16mm died out for them in the mid-sixties, which was about when 8mm sales hit their peak. Universal Studios acquired an increasing percentage of the company until eventually they owned it all and renamed it "Universal-8" — or sometimes, "Universal Super-8," as the Super-8mm movie format became more popular. Ironically perhaps, Universal chose to diversify beyond their own catalogue and began licensing the rights to put out movies owned by others. Almost every other major studio also tried establishing an 8mm division but it was too late. The market fell off during the seventies, not just for movies you could show at home but for all 8mm equipment. Even before the Betamax and home video recorders appeared on the scene, most 8mm film companies were defunct. The former Castle Films operation seems to have put out its last items in 1981.

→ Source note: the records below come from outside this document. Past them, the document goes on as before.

formula, space group, method, result
triclinic AuB7Ga24N32, "P1, triclinic", ML-r2SCAN, estimated bandgap energy 0.42 eV
triclinic O5Ta2, "P-1, triclinic", ML-r2SCAN, electronic dielectric constant 4.94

# Estimates from a network trained on simulations for possibly hypothetical materials (not calculations)

Within ML-r2SCAN+rVV10 shifted to the HSE06 gap, As5 Li1 Si2 Sr3 (P2_1) is found to have a direct absorption onset at α = 1 μm⁻¹ of 1.90 eV.
Ca3 Ni2 Pd2 (P3m1) was studied in ML-r²SCAN, where its ρλ figure of merit along the worst transport axis equals 32.5 ×10⁻¹⁶ Ω m².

Predictions of a model fitted to DFT for possibly hypothetical materials.

cubic Sn₂BiIrO₆ (P4₃32)
functional: ML-r2SCAN shifted to the HSE06 gap
direct absorption onset at α = 1 μm⁻¹: 2.21 eV

Cu₃TaTe₄(100)/BaSnO₃(110), coincidence cell 4
functional: ML-r2SCAN+rVV10
minimum interfacial distance: 1.91 Å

Learned estimates of DFT results for possibly hypothetical materials

With ML-r2SCAN+rVV10, we obtain for MoH2Ir7OsN6 (space group P4mm) an estimated VBM–CBM gap of 0.00 eV.
With ML-r2SCAN+rVV10, we obtain for hexagonal C(0001) on top of orthorhombic MgTe2O5(010) (remark: this method failed a lab check) a W_sep of 0.27 J/m^2.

Estimates, from a fitted model

For each compound: ML-estimated energy gap [electron volts]; ML-estimated Debye temperature [K]; ML-estimated average volume per atom [Å³/atom]; ML-estimated heat conductivity [W/(cm K)]
Br2 Pt1 1.9, 120, 27, 0.0378
VBiSe<sub>1.95</sub>S<sub>0.05</sub>O<sub>8</sub> 2.3, 310, 13.8, 0.0130
As<sub>2</sub>Se<sub>0.99</sub>Te<sub>2.01</sub> 0.72, 200, 27, 0.0106
HoRhO3 1.8, 420, 11.3, 0.0455
orthorhombic Ag1 Sb1 Te4 Tl2 (Fddd, orthorhombic) 0.23, 120, 31, 0.00379
RbHo2AsS7 (C2/c) 2.4, 230, 25, 0.0095
zinc beryllium nitride (Zn<sub>0.06</sub>Be<sub>2.94</sub>N<sub>2</sub>) 3.8, 1200, 6.9, 0.227
tetragonal Cu<sub>2</sub>HgIn<sub>0.05</sub>Sn<sub>0.95</sub>Se<sub>4</sub> (I-42m, tetragonal) 0.60, 200, 24, 0.0154
Cl1 Co1 K3 O5 3.2, 260, 17.9, 0.0123
O8 P2 Rb1 Sb1 4.6, 350, 14.6, 0.0346
cubic P<sub>0.81</sub>Pb<sub>0.19</sub> (Fd-3m, cubic) 0.75, 240, 22, 0.0276
GaSb<sub>0.1</sub>As<sub>0.9</sub> 1.1, 330, 23, 0.138
Ga1 Ge1 S1 1.7, 260, 22, 0.110
Ag6 Ce4 Cs2 Se13 Te1 1.1, 180, 27, 0.00500
Rb2Fe2Ge3O10 2.8, 350, 15.6, 0.0292
Na2Hg3(GeO4)2 3.0, 230, 14.5, 0.0177
F1 O11 Sb3 Se2 4.0, 300, 14.2, 0.0292
Ce2 O2 Se1 2.3, 310, 19.8, 0.0355
As2 Ba1 O11 Ta2 3.8, 360, 15.0, 0.0257
Li<sub>1.11</sub>Cu<sub>0.89</sub>ZnSnS<sub>4</sub> 1.9, 320, 21, 0.0278
SrZnGeS4 3.4, 290, 24, 0.0146
CsNa5Te3 2.5, 180, 35, 0.0121
Sn3Ag2PdSe8 0.9, 170, 24, 0.0052
strontium titanium ruthenium sulfide (Sr<sub>2</sub>TiRuS<sub>6</sub>) 0.51, 290, 21, 0.0095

# Output of a DFT surrogate for real and hypothetical materials (not simulated directly)

Within ML-r2SCAN+rVV10, the (120) surface of Al₂SeS in #69 is found to have a surface energy of 0.39 J m⁻². Within ML-r2SCAN+rVV10 with HSE06 band edges, the hexagonal CdBr₂(0001) [4H polytype]/orthorhombic PbBr₂(001) interface is found to have an Ev(CdBr₂) - Ev(PbBr₂) of -1.04 eV. a bilayer of NbTe₃ was studied in ML-r2SCAN+rVV10 (remark: this method failed a lab check), where its work of separation equals 0.409 J m⁻². Within ML-r2SCAN, Al2Ga14B3P17 in P63/mmc (remark: without LO-TO splitting) is found to have a highest Γ-point phonon frequency of 695 1/cm.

Estimates, from a fitted model

Table. ML-estimated melting temperature [K].
AsBr3O is 334
intermetallic YCo is 1379
Rb3Al0.8Mn0.2F6 is 1043
intermetallic EuNi2 is 1372
rubidium lanthanum fluoride Rb3LaF6 is 1217
NbBr3O is 581
CrSiSb is 1228
LaS0.9999N0.0101O0.015 (Fm-3m) is 2414
indium oxide In11O is 418
KBaH6C2SO5 (P-1) is 653
ZrTa2Al2Cr2S13 is 1405
strontium tin selenide Sr2SnSe4 is 1337
holmium gallium oxide HoGaO3 is 2112
titanium germanide Ti4Ge is 1825
thallium aluminum telluride TlAlTe2 is 1146
zirconium tetrabromide is 593
intermetallic Pr2Pt (Pmmn) is 1449
In2AuSe3I is 1015
intermetallic Mg2Tl (P63/mmc) is 676
terbium manganese sulfide TbMn2S4 is 1542
AgSOF3 is 351
rubidium cerium bromide Rb3CeBr6 is 942
SeI4 is 382
Ge3Bi2S9 is 953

| Formula | Space group | Theory | Result |
|---|---|---|---|
| ReW₄ | Fmmm | ML-r²SCAN | C44 171 GPa |
| AgCaNF | P4/nmm | ML-r²SCAN | ε_2^inter(0.5 eV) 7 |
| TcRb₂BrCl₅ | I4mm | ML-r2SCAN+rVV10 shifted to the HSE06 gap | V_d 14 |
| W₄S₉O₃ | R3c | ML-GW (G0W0 from r2SCAN) | predicted lowest direct energy gap with spin–orbit effects 2.3 eV |
| ZnLiKO₂ | I4̄m2 | ML-r2SCAN + SOC | electronic band gap at the r2SCAN+SOC level 3.0 eV |
| GaZnBTe₄ | I4̄ | ML-r2SCAN+rVV10 and r2SCAN | maximum effective transverse piezoelectric stress constant of a clamped thin film 0.12 C m⁻² |
| Ti2Pd2GaSb | I-42d | ML-r²SCAN | effective g_33 along the optimum direction 8 mV m/N |
| MoAlCo4 | F-43m | ML-r²SCAN | ε_2^inter(5 eV) 8.2 |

Output of a DFT surrogate for possibly hypothetical materials (not simulated directly).

When FeFr4F7 [F-43m, No. 216] is calculated with ML-r2SCAN meta-GGA, the energy separation between the two lowest conduction bands is 0.07 eV.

1. Y3Pt12In (P4/mmm): ML-DFT (r2SCAN) lowest plasma frequency 3.00 eV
According to ML-r²SCAN, Zr2ScIn (No. 123) has a reflectivity at 633 nm of 61 %. At the ML-r2SCAN+U level, AlVGa2Bi6P2O18 (No. 14) shows a largest local spin moment inside an integration sphere of 1.5 μB. At the ML-r²SCAN level, La12ZrCo7 (No. 148) shows a spin-orbit-corrected formation energy per atom of 0.0 eV per atom. According to ML-r2SCAN+rVV10 shifted to the HSE06 gap, C14H14FNO4 (No. 2) has a direct absorption edge (α = 10 μm⁻¹) of 3.8 eV.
Neural-network predictions for real and hypothetical materials (not first-principles results)

Within ML-PBEsol+U, CsSbO$_{2}$ (C2/c) is found to have an ε$_{inf}$ of 3.61.
Sc$_{5}$Sb$_{3}$ (Pnma) was studied in ML-DFT-r2SCAN, where its plasma frequency equals 1.52 eV.
Within ML-r2SCAN and r2SCAN+rVV10, Ra$_{2}$SrTe$_{3}$ (Immm) is found to have an ε$_{inf}$ of 5.24.
The (111) facet of Ni$_{2}$TaZn (Fm-3m) was studied in ML-DFT-r2SCAN, where its work function equals 4.72 eV.
Cs$_{3}$AuCl$_{2}$ (Immm) was studied in ML-r2SCAN+rVV10, where its m$_{e}$* equals 0.77 m0.
Within ML-DFT-r2SCAN, La$_{0.69}$Al$_{0.31}$O$_{1.5}$ glass (remark: a learned potential made the glass) is found to have a dielectric constant κ (static) of 21.1.
a largely disordered La$_{3}$Ru gate electrode on a-SiO$_{2}$ was studied in ML-DFT-r2SCAN (remark: a learned potential made the glass), where its W$_{sep}$ (unrelaxed) equals 3.12 J/m².
A neutral O vacancy in Ba$_{3}$LuIr$_{2}$O$_{9}$ (P6$_{3}$/mmc) (oxygen chemical potential at its upper limit) was studied in ML-DFT-r2SCAN, where its E$_{f}$ equals 3.24 eV.
Within ML-r2SCAN+rVV10, amorphous Si51Al24La13B12 oxynitride with 45% N (remark: a learned potential made the glass) is found to have a formation energy of -2.20 eV/atom.
a P63/mmc Ti2AlC(0001)/I-42m Cu2ZnGeS4(001) stack was studied in ML-r2SCAN+rVV10 with HSE06 band edges (remark: this method failed a lab check), where its E$_{c}$ − E$_{F}$ at the interface equals 0.95 eV.
Within ML-r2SCAN+D4, the (0001) facet of Bi$_{2}$Sn$_{2}$Te$_{5}$ (P-3m1) is found to have a valence band maximum below the vacuum level of 5.17 eV.
Within ML-r2SCAN+rVV10, Cu8As32Se24Cl7F (P21) is found to have a shear modulus G of 10.0 GPa.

Estimates from a network trained on simulations for real and hypothetical materials.

We ran ML-r²SCAN+rVV10 with HSE06 band edges on Mg on In's site in AgIn2AsS2 (I-4m2) (remark: further charges may be stable) and found that its acceptor ionization energy (0/-) is 0.06 eV.
When Zn on Sb's site in CuZn2SbS4 (I-42m) is calculated with ML-r²SCAN with HSE06 band edges (remark: further charges may be stable), the acceptor ionization energy (0/-) is 0.25 eV.
We ran ML-HSE06 on S_F in ZnPtF6 (R-3) (remark: further charges may be stable) and found that its acceptor ionization energy (0/-) is 3.51 eV.
We ran ML-r2SCAN on Ge on Ga's site in GaP (P63mc) (remark: further charges may be stable) and found that its acceptor ionization energy (0/-) is 1.92 eV.
When Mg_Tm in TmAl3(BO3)4 (P4/mcc) is calculated with ML-r²SCAN with HSE06 band edges (remark: further charges may be stable; 4f levels left out), the acceptor ionization energy (0/-) is 1.42 eV.
We ran ML-PBE0 on Co_Hf in hafnon (HfSiO4) (remark: further charges may be stable) and found that its acceptor ionization energy (0/-) is 1.24 eV.
We ran ML-r²SCAN with HSE06 band edges on Li_Zn in Ag2CdZn3Ga2S8 (P1) (remark: further charges may be stable) and found that its acceptor ionization energy (0/-) is 0.28 eV.
We ran ML-HSE06 on Zn_Te in Zn3BeTe4 (P-43m) (remark: further charges may be stable) and found that its acceptor ionization energy (0/-) is 1.45 eV.
When N on S's site in AlPS4 (P-42c) is calculated with ML-r²SCAN+rVV10 with HSE06 band edges (remark: further charges may be stable), the acceptor ionization energy (0/-) is 1.23 eV.
When Zr_Y in Y3Al5O12 (Ia-3d) is calculated with ML-r²SCAN with HSE06 band edges (remark: further charges may be stable), the acceptor ionization energy (0/-) is 6.24 eV.
When Mn_Al in AgAlS2 (I-42d) is calculated with ML-r²SCAN with HSE06 band edges (remark: further charges may be stable), the acceptor ionization energy (0/-) is 1.14 eV.
We ran ML-r²SCAN with HSE06 band edges on V_F in Li3ScF6 (P21/c) (remark: further charges may be stable) and found that its acceptor ionization energy (0/-) is 8.65 eV.
When Hf_i in KHfPS5 (C2/m) is calculated with ML-DD-RSH-CAM (remark: further charges may be stable), the acceptor ionization energy (0/-) is 3.22 eV.
When Nb on Ge's site in Y2Ge2O7 (Fd-3m) is calculated with ML-HSE06 (remark: further charges may be stable), the acceptor ionization energy (0/-) is 4.84 eV.
When Li on Mg's site in CuMg2AlSe4 (I-42m) is calculated with ML-r²SCAN with HSE06 band edges (remark: further charges may be stable), the acceptor ionization energy (0/-) is 0.72 eV.
We ran ML-HSE06 on Li on Zn's site in AgZn2AlTe4 (I-42m) (remark: further charges may be stable) and found that its acceptor ionization energy (0/-) is 0.04 eV.
When thulium incorporated on the copper sublattice in Cu3NbS4 (P-43m) is calculated with ML-r²SCAN with HSE06 band edges (remark: further charges may be stable; 4f levels left out), the acceptor ionization energy (0/-) is 2.41 eV.
We ran ML-r²SCAN with HSE06 band edges on Mn_Ba in Ba2ZrO4 (I4/mmm) (remark: further charges may be stable) and found that its acceptor ionization energy (0/-) is 3.98 eV.
We ran ML-HSE06 on As on Se's site in SiAu2Se4 (P4/nnc) (remark: further charges may be stable) and found that its acceptor ionization energy (0/-) is 0.60 eV.
We ran ML-r²SCAN with HSE06 band edges on Ir_As in CaGa2As2 (R-3m) (remark: further charges may be stable) and found that its acceptor ionization energy (0/-) is 0.01 eV.
When P_i in Hg2As3P (C2) is calculated with ML-HSE06 (remark: further charges may be stable), the acceptor ionization energy (0/-) is 0.66 eV.
When V_S in MgCdZn2S4 (I-42m) is calculated with ML-HSE06 (remark: further charges may be stable), the acceptor ionization energy (0/-) is 3.21 eV.
When N_S in TiS3 (P21/m) is calculated with ML-r²SCAN+rVV10 with HSE06 band edges (remark: further charges may be stable), the acceptor ionization energy (0/-) is 0.52 eV.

A fitted model's guesses for known or invented materials (not simulated directly).

| Crystal | Functional | Remark | Work of interfacial separation [J/m^2] |
|---|---|---|---|
| tetragonal Zr2Si(101) deposited on monoclinic Bi2In4S9(001) | ML-r²SCAN+rVV10 | this method failed a lab check | 2.43 |
| cubic Fe(100) deposited on tetragonal CuGaSe2(101) | ML-r²SCAN+rVV10 | this method failed a lab check | 1.81 |
| trigonal Si3N4(10-10) deposited on tetragonal TiAlN2(110) [rock salt (100)] | ML-r²SCAN+rVV10 | this method failed a lab check | 2.55 |
| orthorhombic NiSi(001) deposited on cuprite Cu2O(110), lattice match 2 | ML-r²SCAN+rVV10 | this method failed a lab check | 2.56 |
| cubic Mg3P2(110) deposited on tetragonal AlInAs2(112) [zincblende (110)] | ML-r²SCAN+rVV10 | this method failed a lab check | 1.62 |
| Pm-3m ScAl3(111) on P42/mnm GeO2(110), fit 3 | ML-r²SCAN+rVV10 | this method failed a lab check | 1.79 |
| α-GaGeTe(0001) deposited on hexagonal Ru(0001) | ML-r²SCAN+rVV10 | this method failed a lab check | 1.45 |
| R-3m HgIn(11-20) on Cmcm Ta3N5(001) | ML-r²SCAN+rVV10 | this method failed a lab check | 1.19 |
| hexagonal Mo2GaC(0001) deposited on L12 TmIn3(110), lattice match 4 | ML-r²SCAN+rVV10 | this method failed a lab check | 3.25 |
| Fd-3m Lu2Sn2O7(110) on R-3m SnSb2Te4(0001) | ML-r²SCAN+rVV10 | this method failed a lab check | 0.28 |
| zircon-type HfSiO4(100) deposited on tetragonal CuInS2(110) | ML-r²SCAN+rVV10 | this method failed a lab check | 0.79 |
| hexagonal AlB2(10-12) deposited on cubic SrN2O6(111) | ML-r²SCAN+rVV10 | this method failed a lab check | 3.27 |
| F-43m ZnSe(110) on I41/a BaWO4(001) | ML-r²SCAN+rVV10 | this method failed a lab check | 0.50 |
| SiO2(100) (P41212) deposited on tetragonal AgAuF4(101) | ML-r²SCAN+rVV10 | this method failed a lab check | 2.07 |
| tetragonal Cu2WS4(001) deposited on cubic ZnSe(110) | ML-r²SCAN+rVV10 | this method failed a lab check | 0.24 |
| Pnma Ni2Si(001) on Fm-3m Cu(111), fit 3 | ML-r²SCAN+rVV10 | this method failed a lab check | 3.42 |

Folks who still own 8mm projectors (an increasingly-scarce device) still sometimes collect Castle Films for the nostalgia. There isn't a lot of point to even threading the Bell and Howell to run a silent excerpt of Dracula when the entire movie, with sound, can be rented at Blockbuster and popped into the VCR. But some of us still hold a fond memory for the days when you could actually run a movie for your friends in the comfort of your own home. At the time, that seemed like a very big deal.